Aspiring entrepreneurs and young small/medium enterprise owners were left inspired and more motivated than ever before to make a success of their ventures after their attendance at the first-ever networking session for Start-Up Grind last Thursday.

Sponsored by Standard Bank, in collaboration with Windhoek Chapter of Start Up Grind, the event saw Standard Bank’s Head of Enterprise Banking, Dennis Isaacs and reputable businesswoman managing director of Leap Holdings Group, Ally Angula, inspire the attendees’ invaluable insights on how to make a Start Up a resounding success.

Start Up Grind is a global start-up community designed to educate, inspire, and connect entrepreneurs. Founded in Palo Alto, California, it is powered by Google for Entrepreneurs and has a network of Start Up Grind chapters are located around the world.  

In Windhoek, Start Up Grind is under the stewardship of Director Stacey Pinto. Standard Bank sponsored N$38,000 towards the first of its kind event.

‘We want to help young entrepreneurs grow their businesses and manage them so that they can make a profit… However, there are various things they need to know and expect from us as the bank. They need to know that the bank doesn’t only give financial assistance but also advises them how to grow and sustain their businesses,” Isaacs advised the young entrepreneurs.

He further advised the perspective minds behind the future Start Up that would propel Namibia’s economy to always have the competitive edge render the best services in the industry and most importantly to know the people share and can run with their vision.

“Young entrepreneurs also need to think of the Economies of Scale, they need to think big. They need to learn how to manage a business, they need to work on their numbers, they need to price their products correctly so they can make a profit and most importantly they need to dig deep to make their business bankable,” he stressed.

In terms of the bank financing a Start Up, Isaacs said the bank needs to look at the entrepreneur’s capacity for repayment and the economic conditions and a way to mitigate them if they are unfavourable.
“We also don’t focus on collateral; we look at the candidates’ ability for repayment, however I advise that they have a contingency plan for “what if the business fails” because you will need a back-up plan just in case your initial business fails,” Isaacs said.

He stressed that the Bank has various products that young entrepreneurs can choose from to advance their business such as the Business Current Account, Business revolving credit, commerce property loan and contract financing, to name a few. He advised potential enterprise owners to contact the Toll free number 0819286, for more options.

Angula, who admitted that she had a rocky start from venturing into the Corporate to the Enterprise sector, said that she has found that people want to be employed but they do not want to work, which involves rendering their services beyond their normal working hours into the wee morning hours.
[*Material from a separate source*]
Simulation summary

Q: What does r2SCAN+rVV10 give for a single Ru adatom on Mo(110) with 0.25 ML Sb substituted into the top layer (remark: the adatom is partly embedded, or the surface buckles under it; the added element's arrangement is assumed)?
A: The adatom–Mo bond length (shortest) at the most stable site is 2.35 Å, the height above the topmost atom of the clean surface at the most stable adsorption site is 1.07 Å, the Bader charge at the preferred adsorption site is -0.59 e and the adatom local spin magnetic moment, magnitude, by Hirshfeld analysis at the energetically most favorable site is 0.00 μB.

First-principles data

We ran HSE06+D3 on Br1 Ga1 I2 (P-1) (2 GPa) and found that its volume is 34.4 Å³ per atom.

“There is a value in principles because you need to be principled in your decisions (as a business person),” Angula said. She added that Start Up’s should know that they don’t have a business until they are generating income.
Highlighting something that most entrepreneurs do not think about, Angula urged them to venture into bartering, looking into what they can offer other people in return for something that they can use.

“The only thing that will save this continent is if we make and consume our own products, as well as export them. We need to learn that failure is not as bad as we think because people can learn from it. We need to pay attention to the smallest details and listen to what we are being told,” she stressed.

Additionally, she pointed out that there are a lot of uncharted territories in Namibia for Start Ups and that provides immense opportunities for them.

“Namibians are not used to Start Ups, they are used to already established institutions. I want to advise them that they should not push to go get money (through lending) but they should gain traction through selling. Entrepreneurs need to fund their operation and not the growth of the business, do what you can with what you have,” she concluded.